Back To The Sprints … Tivaci Gets It Straight

Tivaci ridden by Patrick Moloney wins the Kensington Stakes at Flemington on Saturday (Racing Photos).


He was bred by the greatest trainer of stayers this country has ever seen. He is trained by a renowned mentor of staying horses. And he’s by a stallion whose best progeny have been stayers.

So what is Tivaci doing winning down the straight six at Flemington?

Saturday’s Listed Kensington Stakes (1000m) at Flemington appeared to be a race in two with favourite, Hellbent, expected to edge out stablemate and Winx’s little brother, El Divino, but Tivaci clearly hadn’t read the script, edging both out in a thriller.

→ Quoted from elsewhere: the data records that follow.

Surrogate-model predictions

{"compound": "zinc-blende InP", "space_group": "F-43m", "system": "Zn on In's site next to interstitial Cu", "method": "ML-predicted HSE", "pairing energy (Zn_In (q = -1) + Cu_i (q = +1) ⇌ (Zn_In-Cu_i) (q = 0), positive means attraction) [eV]": 0.52}
{"compound": "low quartz (silicon dioxide)", "system": "Br_O–Mg_Si", "method": "surrogate HSE", "pairing energy (Br_O (q = +1) + Mg_Si (q = +1) ⇌ (Br_O-Mg_Si) (q = +2), positive means attraction) [eV]": 2.39}
{"compound": "hexagonal boron nitride", "system": "Al_B–Hf_B", "method": "ML-predicted HSE", "pairing energy (Al_B (q = 0) + Hf_B (q = -1) ⇌ (Al_B-Hf_B) (q = -1), positive means attraction) [eV]": 1.11}
{"compound": "diamond (carbon)", "system": "As_C–Cl_C", "method": "estimated HSE", "pairing energy (p-type limit, EF = Ev, positive means attraction) [eV]": -3.13}
{"compound": "wurtzite gallium(III) nitride", "space_group": "P63mc, No. 186", "system": "Al_Ga–Y_Ga", "method": "ML-HSE", "pairing energy (Al_Ga (q = 0) + Y_Ga (q = 0) ⇌ (Al_Ga-Y_Ga) (q = 0), positive means attraction) [eV]": 0.03}
{"compound": "rutile GeO2", "space_group": "P42/mnm", "system": "vacancy of O next to interstitial Ge", "method": "ML-estimated HSE", "pairing energy (V_O (q = +2) + Ge_i (q = +2) ⇌ (V_O-Ge_i) (q = +4), positive means attraction) [eV]": 1.23}
{"compound": "beta-gallium(III) oxide", "system": "Hf_Ga–Mo_Ga", "method": "ML-HSE", "pairing energy (Fermi level at the host's own trapped hole's level, positive means attraction) [eV]": -1.81}
{"compound": "zincblende silicon carbide", "system": "Ga_Si–Sn_Si", "method": "ML-estimated HSE", "pairing energy (neutral defects, positive means attraction) [eV]": -0.02}
{"compound": "diamond-cubic germanium", "system": "C_Ge–Be_i", "method": "ML-estimated HSE", "pairing energy (C_Ge (q = 0) + Be_i (q = 0) ⇌ (C_Ge-Be_i) (q = 0), positive means attraction) [eV]": 0.95}
{"compound": "w-aluminum nitride", "system": "B_Al–O_N", "method": "ML-predicted HSE", "pairing energy (EF = Ev + Eg/2, positive means attraction) [eV]": 0.73}
{"compound": "θ-aluminum oxide", "system": "Hf_Al–N_i", "method": "ML-HSE", "pairing energy (Hf_Al (q = +1) + N_i (q = 0) ⇌ (Hf_Al-N_i) (q = +1), positive means attraction) [eV]": 0.31}
{"compound": "hafnon (hafnium orthosilicate)", "system": "Ge_Si–La_Hf", "method": "surrogate HSE", "pairing energy (Ge_Si (q = 0) + La_Hf (q = +1) ⇌ (Ge_Si-La_Hf) (q = +1), positive means attraction) [eV]": -0.06}
{"compound": "InGaZnO4 (IGZO)", "space_group": "P2/m, No. 10", "system": "N_O–Ti_Ga, ordered alloy structure", "method": "ML-HSE", "pairing energy (N_O (q = -1) + Ti_Ga (q = +1) ⇌ (N_O-Ti_Ga) (q = 0), positive means attraction) [eV]": 0.63}
{"compound": "zincblende gallium antimonide", "space_group": "F-43m, No. 216", "system": "In_Ga–Na_i", "method": "ML-predicted HSE", "pairing energy (EF = Ev + Eg/2, positive means attraction) [eV]": 0.04}
{"compound": "monoclinic hafnia", "system": "Cu_i–Mn_i", "method": "surrogate HSE", "pairing energy (Cu_i (q = +1) + Mn_i (q = -1) ⇌ (Cu_i-Mn_i) (q = 0), positive means attraction) [eV]": 0.93}
{"compound": "monoclinic zirconium dioxide", "space_group": "P21/c, No. 14", "system": "W_Zr–Co_i", "method": "ML-estimated HSE", "pairing energy (EF = Ev + Eg/2, positive means attraction) [eV]": -0.15}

Estimated by a model fitted to DFT

We ran estimated HSE on Si substituting for Al paired with Na substituting for Al in w-AlN and found that its binding energy (positive if they attract) (Na_Al(-2) + Si_Al(+1) → Na_Al–Si_Al(-1)) is 1.24 eV.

“Tivaci has been a bit unlucky in the big races,” owner Rupert Legh points out. “His previous run was in the Mackinnon Stakes (2000m) but it appears he’s much better suited as a sprinter/miler.

“His sectionals on Saturday were very, very quick. He flew home over the last 600m in 32.12 seconds.

“There are a number of options available for the horse. Based on his times in the Kensington, he could be a good chance in the (Group One) CF Orr Stakes over 1400m in a couple of weeks (11 February).”

Bred by Bart Cummings and racing out of Michael Moroney’s Ballymore Stables, Tivaci is a son of the deceased Coolmore Australia stallion, High Chaparral, whose 88 stakes winners include So You Think, Dundeel, Shoot Out and Monaco Consul.

Hailing from the Fastnet Rock mare, Breccia, Tivaci is closely related to 2009 Group One Toorak Handicap winner, Allez Wonder.

Tivaci has now won five of his 18 starts and nearly half a million in stakes and among his three stakes victories and four stakes placings is a third in last spring’s Toorak and a close up third behind Le Romain in the Group One Cantala Stakes.

Legh, who also pays the feed bills for the world’s No. 1 sprinter in Chautauqua, had several runners at Flemington on Saturday including Street Fighter in the Inglis Dash and Little Indian, who lined up against Tivaci in the Kensington.

“I played golf on Friday with Michael Christian who owns Fuhryk, favourite for the Inglis Dash,” Legh reveals. “Michael came up to me at golf and said we’re ‘combatants’ tomorrow but neither of us realised he was being literal as Fuhryk pretty much knocked Street Fighter out of the race. He was quick to come up and apologise after the race, but when Little Indian played up so badly in the mounting yard before the Kensington, I didn’t think it was going to be my day.

“Fortunately, Tivaci turned it all around.”